Font Size: a A A

Bordering on the sacred: Religion, nation and United States-Mexican relations, 1910--1929

Posted on:2004-08-05Degree:Ph.DType:Dissertation
University:University of MinnesotaCandidate:Martinez, Anne MFull Text:PDF
GTID:1466390011463370Subject:religion
Abstract/Summary:
Mexican dictator Porfirio Diaz reportedly once said, "Poor Mexico. So far from God, so close to the United States." Perhaps more than any other forces, Catholicism and the omnipresence of the United States have long shaped Mexico. The Mexican Revolutionary time period, 1910--1929, is particularly marked by U.S. influence, though not necessarily in expected ways. This study explores the role of Catholicism in U.S.-Mexican relations during the Mexican Revolution. I examine how religion and nation are re-imagined, on both sides of the border, during this critical era of U.S.-Mexican interaction.; My project moves beyond studies of U.S. banking and oil interests, and class-based studies of the Mexican peasantry.
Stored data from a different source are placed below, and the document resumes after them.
ordered HfIn0.5Al0.5 in P4/mmm, No. 123 | hybrid DFT (HSE06) | calculated Eg: 0.00 eV
ZrVRh6 in P4/mmm, neutral Zr-on-V antisite, 32-atom cell, from the pure elements | MACE-MPA-0 (machine-learned potential) | ΔEf: -1.02 eV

DFT results

ZnSnPb2S4 in No. 6 by MS2 => electron effective mass m* 0.52 m_0
InPO4 in No. 82 by B1WC => theoretical band-gap energy 5.24 eV [expt.: InPO4 (orthorhombic, Cmcm): band gap 4.5 eV]
MgSb2O6 in No. 162 by PBEsol (remark: without LO-TO splitting) => top zone-centre optical mode 634 1/cm
ZnCu4Sc in No. 216 by r²SCAN+rVV10 => formation energy per atom -0.23 eV/atom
Crystal & Symmetry & Case & Functional & Result \\
\hline
ZrPtNi₂Pd₂ & Imm2, orthorhombic & - & HISS & DOS within ~0.4 eV of EF 0.486 states/eV per atom; Hill-averaged shear modulus GH 80.43 GPa; VRH Young's modulus 213.8 GPa; highest Γ-point phonon frequency of the simulation cell 364.5 cm-1; Hill-averaged Poisson ratio 0.329; longitudinal sound speed in the polycrystalline material 5.141 km/s \\
TaNi₂Al₃ & P4/mmm, tetragonal & - & HSE06 & DOS within ~0.2 eV of EF 0.277 states/eV per atom \\
ScRhCuAl & F-43m & (110) surface, 8.7 Å film & PBEsol & WF 3.99 eV \\
Ga4Se3Te3 & Cm & (010) surface, 4.0 Å film & PBEsol & specific surface energy 0.28 J m⁻² \\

First-principles data

elementary step chain-C6* → CCCC* + C2* over Ru(10-15), chain-C6: a chain of bare carbon atoms; harmonic transition-state theory on r²SCAN+rVV10//rev-vdW-DF2 (remark: the same calculation in rev-vdW-DF2 missed its lab check on barriers); log10 of the forward rate constant in s⁻¹ (200 °C) 3.5; log10 of the forward rate constant in s⁻¹ (300 °C) 5.2; log10 of the forward rate constant in s⁻¹ (400 °C) 6.4; log10 of the backward rate constant in s⁻¹ (300 °C, per site at unit coverages) -3.0
elementary step *Al(CH3)3 + *MoO2Cl2 → *Al(CH3)3Cl + *MoO2Cl on the Mo(111) surface; harmonic transition-state theory on rev-vdW-DF2 (remark: this method missed its lab check on barriers; only an estimate, as no saddle converged); log10 of the forward rate constant in s⁻¹ (200 °C, per site at unit coverages) -9.5; log10 of the forward rate constant in s⁻¹ (300 °C, per site at unit coverages) -5.6; log10 of the forward rate constant in s⁻¹ (400 °C, per site at unit coverages) -2.9; log10 of the backward rate constant in s⁻¹ (300 °C, per site at unit coverages) 1.8
reaction Rh(EtCp)(chd)* → Rh(cyclo[C(CHCH3)CHCHCHCH])(chd)* + H* on Rh(211), chd: 1,3-cyclohexadiene; harmonic transition-state theory on RPBE//rev-vdW-DF2; log10 of the forward rate constant in s⁻¹ (200 °C) 5.2; log10 of the forward rate constant in s⁻¹ (300 °C) 6.6; log10 of the forward rate constant in s⁻¹ (400 °C) 7.6; log10 of the backward rate constant in s⁻¹ (300 °C, per site at unit coverages) -4.6; log10 of the reaction probability per collision from the gas (300 °C) -7.5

First-principles data

Crystal  Space group  Case  observed  Functional  Cell volume per atom [A^3/atom]
CHf2Se  P63/mmc, no. 194  -  -  GGA-PBEsol  16
B-ditantalum pentoxide  -  -  Ta2O5 (Pmmm): volume = 12.73 Å³/atom (diffraction)  r²SCAN  12
Fe5Pt3  I4/mmm, no. 139  -  -  MACE-MPA-0 (machine-learned potential)  14
Ti6TaAl5  P2/m  -  -  r²SCAN  16
GaPt  R-3m, no. 166  -  -  rev-vdW-DF2  18
Ga2MgN4Sn  Pmm2, no. 25  -  -  DFT-LDA  13
Al5In2N2P5  R3m, no. 160  -  -  r²SCAN  19
AlCSc2Y  P4/mmm, no. 123  -  -  r²SCAN  20
W2MoGe6  C222  -  -  HSE  15
HfFe4Zr  F-43m  -1% uniaxial strain along [001]  -  PET-OMat-S (machine-learned potential)  14
CrB-type manganese monoboride  -  -  MnB (Pnma): volume = 8.58 Å³/atom (diffraction)  PET-OMat-S (machine-learned potential)  8
ZrTiPd2  P4/mmm  -0.5% biaxial strain in the (001) plane  -  r²SCAN  17
zinc blende gallium(III) antimonide  F-43m, no. 216  -  -  PET-OMat-S (machine-learned potential)  30
N3Ta2W  P3, no. 143  under biaxial strain of -1.5% in the (0001) plane  -  r²SCAN  11
AlHS  P-6m2, no. 187  -  -  TM  11
Br3Se  Cm, no. 8  pressure: 3 GPa  -  HSE06+D3  27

Simulation summary

crystal  space group  system  method  result
Al15BN16  P3m1  -  DFT (r2SCAN)  magnetization M 0.00 μB per atom
CsGaTe2  C2/c  -  vdW-DF-cx  magnetization M 0.00 μB per atom
Be2Ge  Fm-3m  -  DFT (r2SCAN)  E_form 0.23 eV atom⁻¹
Er2GaHg3(10-12) surface  P3m1  differently terminated  DFT (r2SCAN)  surface energy per unit area 1.01 J/m^2
O4VW  P-1  -  HSEsol  maximum atomic magnetic moment μ_max 1.46 μB; spontaneous magnetization 0.00 T; energetic preference for ferromagnetism over the lowest-lying alternative ordering -4 meV per magnetic atom
As2HfLi2  P-3m1  -  r2SCAN+rVV10  elastic shear modulus 50 GPa; Young's modulus E 119 GPa
BeRu4SiTiW  R3m  temperature: 300  Boltzmann equation in PET-MAD, on a structure that the potential relaxed and DFT didn't  coherence fraction κ_C/κ_L at 300 K (MLIP, BTE) 1.19 %; fractional four-phonon scattering rate Γ_4/Γ_tot of heat-carrying phonons at 300 K from the Boltzmann transport equation (BTE) using an ML interatomic potential 2.7 %; phonon mean free path at 50% cumulative lattice thermal conductivity at 300 K (BTE, machine-learning potential) 39.8 nm; MLIP lattice thermal conductivity in the a direction at 300 K from the phonon BTE 12.86 W m⁻¹ K⁻¹; bb component of the lattice thermal conductivity tensor at 300 K (BTE with MLIP force constants) 12.86 W m⁻¹ K⁻¹; lattice thermal conductivity κ_L in the c direction at 300 K from the phonon BTE with a machine learning interatomic potential 9.84 W m⁻¹ K⁻¹
K4MgP14  P1  -  DFT (r2SCAN)  volume 27.9 Å3/atom
Ba2InO6Pb  Fm-3m  -  r2SCAN+rVV10  volume 15.2 Å3/atom
IrLaTe  Pnma  -  DFT (r2SCAN)  ρ 10.23 g/cm³; E_coh per atom 5.51 eV atom⁻¹; DOS at the Fermi level 0.181 per eV per atom
BaMgO6Pt2  P63/mcm  -  DFT (r2SCAN)  E_form -1.65 eV atom⁻¹
CdK2P2Zn  Pmm2  -  hybrid DFT (HSE06)  theoretical bandgap 1.18 eV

Calculated properties

At the DFT-r2SCAN level, a Zn atom (bonded to 4 O; 3.74 Å from the defect) at an O vacancy (charge 0; the missing O was bonded to 1 In, 2 Ga and 1 Zn; nearest metals Zn at 1.7 Å, Ga at 1.8 Å, Ga at 1.9 Å, In at 2.5 Å and Zn at 3.7 Å) in low-density a-InGaZnO₄ (ρ = 5.24 g/cm³) (remark: such values missed their lab check; a learned potential made the glass) shows a C_Q(⁶⁷Zn) of 22.8 MHz and a quadrupole asymmetry parameter η of 0.47.
According to ωB97M-V//r2SCAN+rVV10, bis(acetylacetonato)dicarbonylruthenium adsorbed on a full inhibitor layer of (dimethylamino)trimethylsilane (bound by SiMe3(NMe2) + H* → SiC3H9* + C2H7N; 2.8 per nm²), less one molecule per cell, on amorphous SiO₂ surface with an OH density of 4.1 nm⁻² (1.45 nm² cell) (remark: not checked against measurements; crowded by its periodic images; one patch of a glass that a learned potential made; the slab has a lower form) has a molecular ΔE_ads (negative for binding) of -0.84 eV.
At the HSE06 + one-dimensional multiphonon theory level, Te_O in monoclinic HfO₂ (on the O site with 3 Hf neighbours at a mean 2.08 Å, net spin 0 μB at charge 0 and 1 μB at charge -1) (remark: from an extrapolated curve; near or past the s-wave limit, so it only shows fast capture; such values missed their lab check badly, and real capture can be far faster) shows an electron capture cross-section σn at room temperature via direct multiphonon emission, defect charge q = 0 before capture of 1.2e-14 cm², an electron capture cross-section σn at 150 K via direct multiphonon emission, defect charge q = 0 before capture of 1.3e-14 cm², an electron capture cross-section σn at 450 K via direct multiphonon emission, defect charge q = 0 before capture of 1.2e-14 cm², an electron capture coefficient Cn at room temperature by direct multiphonon capture, initial charge state 0 of 1.2e-07 cm³/s and an Eσ for electron capture near 300 K, initial charge state q = 0 of 0.00 eV.
At the RPBE ΔSCF on r2SCAN+rVV10 geometries level, a surface Ru atom (bonded to H and 9 Ru, and to Si of the adsorbate; 0.1 Å above the adsorbate-free surface's top heavy atom; one of 2 alike) beside reacted SiH3 (split into SiH (on Ru) and 2 × H (on Ru)) on clean Ru(0001) surface (coverage 0.99 per nm²) (remark: its lab check passed, but had no case like this; other products may be lower) shows a Ru 3d5/2 core-level binding energy (CLBE, Fermi-level reference, aligned to one measured peak) of 279.64 eV and a Ru 3d5/2 binding energy shift relative to the substrate peak of -0.36 eV.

When a Mg3Hg12RuS16(001) slab in Fmm2 is calculated with r2SCAN+rVV10, the γ_surf is 0.51 J m-2.
We ran DFT-r2SCAN on a La2Al7(001) slab in C2/m (remark: perhaps lowered by a distortion) and found that its γ_surf is 1.02 J m-2.
When the (10-14) surface of ZnIn2SnO6 in R3 is calculated with r2SCAN+rVV10, the γ_surf is 1.49 J m-2.
When the (0001) surface of Ni3In2Se2 in R-3m (no spin) is calculated with DFT-r2SCAN, the γ_surf is 0.46 J m-2.
We ran DFT-r2SCAN on a Zr4SiC2(10-11) slab in P6_3/mmc and found that its γ_surf is 1.90 J m-2.
When the (021) surface of Ba2CdAs2 in Cmc21 is calculated with DFT-r2SCAN, the γ_surf is 0.61 J m-2.
When an AgC3ON3(012) slab in Pbca is calculated with DFT-r2SCAN (remark: perhaps lowered by a distortion), the γ_surf is 0.20 J m-2.
We ran DFT-r2SCAN on a CdIn2GeAs4(102) slab in I-4 and found that its γ_surf is 0.56 J m-2.
When a Ca3AlAs3(001) slab in Pnma is calculated with r2SCAN+rVV10, the γ_surf is 0.77 J m-2.
When the (231) surface of CoIn3Al8Sb12 in P1 is calculated with r2SCAN+rVV10, the γ_surf is 0.71 J m-2.
We ran r2SCAN+rVV10 on a Sb2Se2S(301) slab in Pnma and found that its γ_surf is 0.29 J m-2.
We ran DFT-r2SCAN on a Hf6C5O(131) slab in C2/m and found that its γ_surf is 1.80 J m-2.
We ran r2SCAN+rVV10 on an YVB4(041) slab in Pbam and found that its γ_surf is 2.80 J m-2.
When a Lu3Ni2Ga4(21-30) slab in P-6 (non-spin-polarized) is calculated with DFT-r2SCAN, the γ_surf is 1.58 J m-2.
When a Nb12InSn3(001) slab in Pmmm is calculated with DFT-PBEsol, the γ_surf is 2.20 J m-2.
We ran DFT-r2SCAN on a Rh7In3(10-2) slab in P2_1/m and found that its γ_surf is 1.49 J m-2.
When a W9C4(01-12) slab in R32 is calculated with DFT-r2SCAN, the γ_surf is 3.08 J m-2.
We ran DFT-r2SCAN on the (100) surface of YNiAl5 in P4/mmm (no spin) and found that its γ_surf is 1.46 J m-2.
We ran DFT-r2SCAN on a Li4Ag4In(11-21) slab in P-3m1 and found that its γ_surf is 0.78 J m-2.
When the (110) surface of Ca5LaGeSbN2 in Pmmm is calculated with DFT-r2SCAN, the γ_surf is 1.03 J m-2.
When a Cu4MnTe4(100) slab in C2/m is calculated with DFT-r2SCAN, the γ_surf is 0.07 J m-2.
We ran DFT-r2SCAN on a CuAl5Se8(110) slab in F-43m and found that its γ_surf is 0.50 J m-2.
We ran DFT-r2SCAN on an Y11Ir4Tl9(130) slab in Cmmm and found that its γ_surf is 1.14 J m-2.
When a hexagonal TaSi2(20-21) slab is calculated with DFT-r2SCAN, the γ_surf is 2.32 J m-2.
When a PdSi64(211) slab in P-43m is calculated with DFT-r2SCAN (remark: may be polar), the γ_surf is 1.53 J m-2.
When a Nb7Zn6(10-11) slab in R-3m is calculated with DFT-r2SCAN, the γ_surf is 2.20 J m-2.
We ran DFT-PBEsol on a Pd7B3(10-10) slab in P6_3mc and found that its γ_surf is 1.79 J m-2.
We ran DFT-r2SCAN on the (110) surface of marcasite FeS2 in Pnnm (no spin) (remark: may be polar) and found that its γ_surf is 1.46 J m-2.
When a Bi3TeS6(30-1) slab in P2_1/m is calculated with r2SCAN+rVV10, the γ_surf is 0.36 J m-2.
We ran r2SCAN+rVV10 on the (20-1) surface of BSe in C2/m and found that its γ_surf is 0.14 J m-2.
When a CuMg2GaSe4(102) slab in I-42m is calculated with DFT-r2SCAN, the γ_surf is 0.50 J m-2.
We ran DFT-r2SCAN on a Ca2ZnAsN(001) slab in P4/mmm and found that its γ_surf is 0.98 J m-2.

Computed values

AgZnGa3 (Cmcm)
functional: DFT (r2SCAN)
L* value: 91
CIELAB red-green coordinate a*: 0.00
CIE 1976 b* coordinate: -1
chroma (C*ab): 1

Ag4SnSb (P4mm)
functional: DFT (r2SCAN)
11 component of the elastic stiffness tensor in Voigt notation: 100 GPa
12 component of the elastic stiffness tensor in Voigt notation: 58.9 GPa
13 component of the elastic stiffness tensor in Voigt notation: 64.8 GPa
33 component of the elastic stiffness tensor in Voigt notation: 134 GPa
44 component of the elastic stiffness tensor in Voigt notation: 8.3 GPa
66 component of the elastic stiffness tensor in Voigt notation: 27.6 GPa

CsMgPO4·6H2O (P63mc)
functional: r²SCAN+rVV10
size of the Mg NMR quadrupolar coupling CQ: 0.670 MHz
frequency of the uppermost Mg NQR line: 0.201 MHz
principal EFG component Vzz at the P site: 0.36 ×10²¹ V/m²
phosphorus electric field gradient (EFG) asymmetry parameter: 0.00

CaPdGa2Al4 (P4/mmm)
functional: DFT (r2SCAN)
palladium 4d occupation number per atom: 9.3
occupied Pd 4d band center relative to the Fermi level: -4.61 eV
gallium 4s occupation number per atom: 1.1
occupied Ga 4s band center relative to the Fermi level: -7.14 eV
gallium 4p occupation number per atom: 2.7
occupied Ga 4p band center relative to the Fermi level: -3.02 eV

MgFeW2N4 (P2_1/m)
functional: DFT (r2SCAN)
Fe-site μ_spin magnitude (incl. SOC): 3.34 Bohr magnetons
net μ_spin (SOC): 3.96 μB per formula unit

CsRbLiI3 (Cmcm)
functional: r²SCAN+rVV10
enthalpy of formation: -1.63 eV atom⁻¹

AgS2O6F2 (P-1)
functional: r²SCAN+rVV10 shifted to the HSE06 gap
static index of refraction (electronic only): 1.78
high-frequency relative permittivity: 3.18
index of refraction at 589 nm: 2.22
long-wavelength birefringence: 0.426
Δn at 589 nm: 1.246
direct absorption edge (α = 1 μm⁻¹): 2.25 eV

As2Te (P-3m1)
functional: r²SCAN+rVV10
volume: 24.9 Å³ per atom

Ti5Au (Cmmm)
functional: DFT (r2SCAN)
enthalpy of formation: -0.19 eV atom⁻¹

Sc2In4O9 (P-3c1)
functional: DFT (r2SCAN)
in-plane (ab) electron effective mass: 0.32 m0
electron effective mass along the c axis: 0.36 m0

Ti2AlC (R3m)
functional: DFT (r2SCAN)
principal EFG component Vzz at the Al site: -4.20 ×10²¹ V/m²
aluminum electric field gradient (EFG) asymmetry parameter: 0.00
size of the Al NMR quadrupolar coupling CQ: 14.9 MHz
frequency of the uppermost Al NQR line: 4.47 MHz
principal EFG component Vzz at the C site: 0.47 ×10²¹ V/m²
carbon electric field gradient (EFG) asymmetry parameter: 0.00

ZnMo2O7 (P2_1)
functional: DFT (r2SCAN)
44 component of the elastic stiffness tensor in Voigt notation: 5.7 GPa
55 component of the elastic stiffness tensor in Voigt notation: 12.9 GPa
66 component of the elastic stiffness tensor in Voigt notation: 7.4 GPa
15 component of the elastic stiffness tensor in Voigt notation: -3.1 GPa
25 component of the elastic stiffness tensor in Voigt notation: 1.5 GPa
35 component of the elastic stiffness tensor in Voigt notation: -5.7 GPa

First-principles data

1. monoclinic AlAsSe3 (C2/m, #12): an optimally tuned hybrid with spin-orbit coupling calculated band gap 2.90 eV
2. monoclinic KGdCuWO6 (P21, #4): HSE06 energy of formation -2.24 eV per atom
3. trigonal Hf2B3Bi (P-3m1, #164): r2SCAN density 11.48 g/cm³, energy above competing phases 39 meV/atom, cohesive energy 6.40 eV/atom, states at Fermi level 0.21 per eV per atom
4. rhombohedral lithium tungsten oxide Li2WO4 (R-3, #148), start: r²SCAN: G0W0@r²SCAN least direct gap by G0W0 from r2SCAN 8.12 eV, excess of the least direct gap over the band gap by G0W0 from r2SCAN 0.00 eV
5. triclinic Co4(HPO2Cl)(H2PO2)3Cl4·4H2O (P1, #1): r²SCAN+U+rVV10 energy of formation -1.17 eV per atom
6. Sc(SH)S (P3m1): r2SCAN net moment 0.00 μB per atom
7. rhombohedral tin vanadium iodide SnV2I6 (R3m, #160), ion: I, by: vacancy, directions: 1: r²SCAN+rVV10 (on a learned potential's structures, which DFT didn't relax again where its forces were small, with any size correction from that potential's own relaxations) (remark: here with no correction for the supercell's size) migration barrier for I by vacancies along the easiest path 1.75 eV
8. Ce11BiO24 (P2/m): HSE06 calculated band gap 1.32 eV
9. triclinic Na2Ag2GaAl3O8 (P1, #1), (01-1) slab: r2SCAN (remark: may be polar) surface energy 1.29 J/m²
10. orthorhombic NaCaSbO4 (Pbcn, #60): HSE06 calculated band gap 4.44 eV
11. tetragonal LaCuOTe (P4/nmm, #129), (102) slab: r2SCAN surface energy 0.48 J/m²
12. monoclinic magnesium tin selenide MgSn2Se5 (P2/c, #13), Ag_i: r²SCAN+rVV10 (remark: in a cell of 32 atoms) volume that one added Ag atom takes up 6.8 Å³
13. NaSr2CoN3 (P21/m), neutral N vacancy: r2SCAN change of the net moment by a vacancy 1 μB
14. trigonal gallium vanadium oxide GaVO4 (P3121, #152), (10-11) slab: r²SCAN+U surface energy 0.83 J/m²
15. Bi2Pt2AuTe4 (P-3m1): r²SCAN+D4 energy of formation -0.28 eV per atom
16. orthorhombic Mg3Te2Se (Cmc21, #36): the study of doping limits (r²SCAN+rVV10, against HSE06's band edges) p-type doping limit above the valence-band top 0.31 eV, n-type doping limit below the conduction-band bottom -0.18 eV, higher doping limit 0.31 eV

I show that governments in both countries were focused on the religion question in Mexico, and both governments understood that in order to achieve economic stability in Mexico, the religion question must be resolved. At the same time, religion shaped expressions of patriotism, duty and nationalism in both countries. Religion raised the concern and ire of the U.S. and Mexican publics in ways that oil and banking could not. The anti-clericalism of the mid-1920s strengthened the identification of Catholicism with national identity for Mexican Catholics. In the United States, Catholics believed it was their patriotic duty to address the anticlericalism expressed by the Mexican government. I demonstrate that religion was more significant in U.S.-Mexican relations than has previously been understood, and that the Mexican religious conflict produced unexpected alliances between U.S. government officials and both U.S. and Mexican Catholics. The U.S. Catholic Church and the U.S. government worked simultaneously to shape post-Revolutionary Mexico to meet their own needs and expectations.; This project draws on extensive archival research including government, individual, organizational and church records, in both Spanish and English in the United States and Mexico. I also examine important religious, political, historical, and anthropological writings published in both countries during the first half of the twentieth century. Drawing on postcolonial and postnational theories, I analyze U.S. imperialism and Mexican nationalism during the Revolution and how Catholicism impacted these competing projects.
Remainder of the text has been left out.